Zoom Meeting:  https://umass-amherst.zoom.us/j/94854311403

Meeting ID: 948 5431 1403

Abstract:

Clustering is the task of organizing data into meaningful groups. Modern clustering applications such as entity resolution put several demands on clustering algorithms: (1) scalability to massive numbers of points as well as clusters, (2) incremental additions and deletions of data, (3) support for any user-specified similarity functions. 

Hierarchical clustering is often desired because it represents multiple alternative clusters (e.g., at different granularities), providing for both fine-grained clusters as well as uncertainty in the presence of newly arriving data. Previous work on hierarchical clustering does not fully address all of these properties. Work on incremental hierarchical clustering often makes greedy, irrevocable clustering decisions that are regretted in the presence of future data. Work on scalable hierarchical clustering does not support incremental additions or deletions. These methods often make requirements on the similarity functions used and/or tend to over merge clusters resulting in less than desired accuracies. 

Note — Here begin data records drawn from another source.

Estimates, from a fitted model

Columns: ML-estimated bandgap [eV]; ML-estimated high-frequency permittivity
CoV1.96P0.04O6 is 1.4 5.2
Cd4Ge0.95Sn0.05S6Mn0.005 is 2.5 5.6
Al2Ba2IO9 is 4.0 3.0
LaK3I6 is 3.9 3.2
NaSi2P3 is 2.0 8
GaAs0.98P0.02 (F-43m, cubic) is 1.4 11
Be13Sb10 is 0.68 15
Ag2Al2K4NaCl13 is 4.6 2.7
Ba2Si0.4Ge0.6S4 is 3.3 4.8
In0.1Ga0.9As0.8P0.2 is 1.6 11
Y0.3Al0.7N is 4.1 4.9
Sr2GdCr0.3B1.7ClO6 is 3.8 3.2
ScBeCu2Ag3S5 is 1.7 7.8
GeBi4S0.05Te6.95 is 0.19 34
HgIn4Sb3.2V0.8Te is 0.24 16
Gd0.8Er0.2FO is 6.5 3.4
GaMg2H4S3Br2N is 4.0 3.5
F7KMg0.4Ti1.6 (P2/m, monoclinic) is 4.3 2.0
K0.1Cs0.9SO3F is 7.3 2.2
Al0.06In0.94Sb is 0.33 15
MnGeAs2 is 0.9 13
CeAs3Cd3 is 0.39 15
BaAl0.4Ga3.6Se7 (Pc, monoclinic) is 2.8 6.1
Bi0.46Sb1.54Te2.9S0.1 is 0.23 41
Ni0.95Mn0.05O is 3.7 5.3
EuTe0.4Se0.6 is 2.1 6.2
LiSiO6 is 5.2 2.5
InP0.24Sb0.76 is 0.26 14
O9Ru2SrW2 is 1.1 5.9
BaAlCuS4 is 2.0 5.5
CoSbSO is 1.3 9
S3SiTl2 is 2.4 6.3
Estimates, from a fitted model

For each compound: ML-estimated band-gap energy [eV]; ML-estimated Debye temperature [K]
RbSnBr1.07Cl1.93 = 2.9, 150
MgF1.96H0.04 = 12.1, 620
Sm2MnSrO6 = 2.1, 420
monoclinic Cs0.97Tl0.03AuI3 (#12) = 1.1, 98
Al0.4Ga0.6H3 = 5.1, 360
Cs2VAgSe4 = 1.4, 130
SrZnIrWO6 = 2.0, 340
K0.95Ag0.05LuS2 = 3.8, 280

# Properties predicted by machine learning (not calculations)

| Compound | Theory | Remark | Result |
|---|---|---|---|
| Si/Si0.875Ge0.03125Sn0.09375 on Au(110) | ML-HSE06 + spin-orbit coupling | this method failed a lab check | CBO (Si₀.₈₇₅Ge₀.₀₃₁₂₅Sn₀.₀₉₃₇₅ − Si) 0.20 eV |
| AlAs₁₋ₓPₓ (x = 0.625)/Al₀.₉₃₇₅Ga₀.₀₆₂₅As₀.₆₈₇₅P₀.₃₁₂₅ heterostructure, (001) orientation, at the in-plane lattice constant of InP | ML-HSE06 + spin-orbit coupling | this method failed a lab check | CBO (Al₀.₉₃₇₅Ga₀.₀₆₂₅As₀.₆₈₇₅P₀.₃₁₂₅ − AlAs₀.₃₇₅P₀.₆₂₅) 0.14 eV |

Learned estimates of DFT results for materials that may not exist (not first-principles results).

amorphous Co55Zr22Fe17B6
functional: ML-r²SCAN
remark: a learned potential made the glass
E$_{form}$: -0.05 eV atom⁻¹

What's the ML-estimated energy gap of Eu$_{2}$Cd$_{0.1}$Mg$_{0.9}$Ge$_{2}$S$_{6}$O? It's 2.31 eV.
For the model, SrCuSMo gets an ML-estimated band gap of 0.79 electron volts.
For the model, SnPb$_{3}$O$_{5}$ gets an ML-estimated band gap of 2.52 electron volts.
Figure 3. Structure of CsZnCl3, whose ML-estimated band gap is 6.51 electron-volts.
The ML-estimated band gap of Na3As0.8O0.2S3 is 2.71 eV.
Answer: the room-temperature ML-estimated band gap energy of Mg3ZnAs6N12O is 3.79 eV.
In CsEr$_{2}$CuSe$_{4}$, ML-estimated band gap energy is 1.74 electron volts.
As for Zn$_{0.08}$Cd$_{0.92}$Se, its ML-estimated forbidden gap is 1.8 electron-volts.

# Predictions of a model fitted to DFT

| Crystal | Symmetry | Case | Method | Result |
|---|---|---|---|---|
| ScCuB4 | #55 | scandium–boron anti-site defect pair, charge: 0 | ML-r²SCAN | energy cost of swapping two nearby atoms 6.15 eV |
| CsGdW2O8 | #15 | temp. 300 K | ML-r²SCAN | phonon thermal conductivity of the isotopically pure crystal 2.65 W m⁻¹ K⁻¹ |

Estimates, from a fitted model

Columns: ML-estimated thermal conductivity [W/(m K)]; ML-estimated highest zone-centre phonon frequency [cm⁻¹]
NbSiSe (P4/nmm), 13.7 407
KGaS2, 2.77 394
Ga2Hg2O5, 3.23 769
EuSm2Te4, 0.94 158
SiTl8S6, 0.459 455
Sc1.8Se1.2As2, 6.0 268
Cs3La3Ti6Mo2O24, 1.12 935
RbGaRh4O8 (F-43m), 5.3 679
Cu0.45Ag0.2Na0.3InTe2, 0.83 201
CeGeO4, 8.0 760
Ca0.94Ba0.06O (Fm-3m), 9.5 393
Y0.98Sc0.02VO4, 9.2 890
Fe2O7, 4.66 1050
Nb3.89Ge0.11, 29.9 228
Rb3Tl2BiO4, 0.76 532
Sr4Se5Cd (I-4), 1.37 173
Zn0.25In0.75Bi, 6.3 138
CaGe0.58Si0.42O3, 3.11 963
Cs2In8S13, 1.17 368
Sm2Hf2O7, 1.96 768
Sb2SeNF11, 0.89 1098
Hg0.14Zn0.86S, 2.44 352
BaHoCd2Sb3, 0.98 172
K2BaSnS3.2O0.8, 0.88 559
OsPbO3 (C2/c), 3.46 612
Sn0.8Mn0.2F2, 1.03 492
CaAg6O4, 1.12 535
ReP0.98Sb0.02, 17.8 465
Nd0.97Sm0.03Sb, 8.5 148
Na2Hf2Ti3GeO13, 1.87 896
ZrFe0.05Cu0.95, 14.7 209
Mg3Ga2Si3O12 (Ia-3d), 4.08 1025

In this thesis, we present incremental and scalable methods for clustering to empirically satisfy the above criteria. A method would need to represent uncertainty and meaningful alternative clusterings, efficiently and effectively reconsider past decisions in the incremental case, and also use parallelism to scale to massive datasets in the batch setting. Our method, Grinch, handles incrementally arriving data, in a non-greedy fashion, by applying tree structure re-arrangements based on any specified similarity function to reconsider past decisions. To utilize parallel processing for scalability to massive datasets, our method, SCC, operates in a round-based bottom-up manner, making certain decisions independently in parallel within each level to achieve efficiency. Lastly, we generalize our hierarchical clustering approaches to DAG-structured ones, which can better represent uncertainty in clustering by representing overlapping (not necessarily nested) clusters. We introduce a parallelizable bottom-up method for DAG-structured clustering, Llama. In our proposed work, we extend SCC and Llama with incremental addition/deletion algorithms inspired by the re-arrangement operations in Grinch. For each of the proposed methods, we provide both a theoretical and empirical analysis. Empirically, our methods achieve state-of-the-art results on the largest clustering benchmarks in both the batch and the incremental setting (including adversarial data orderings).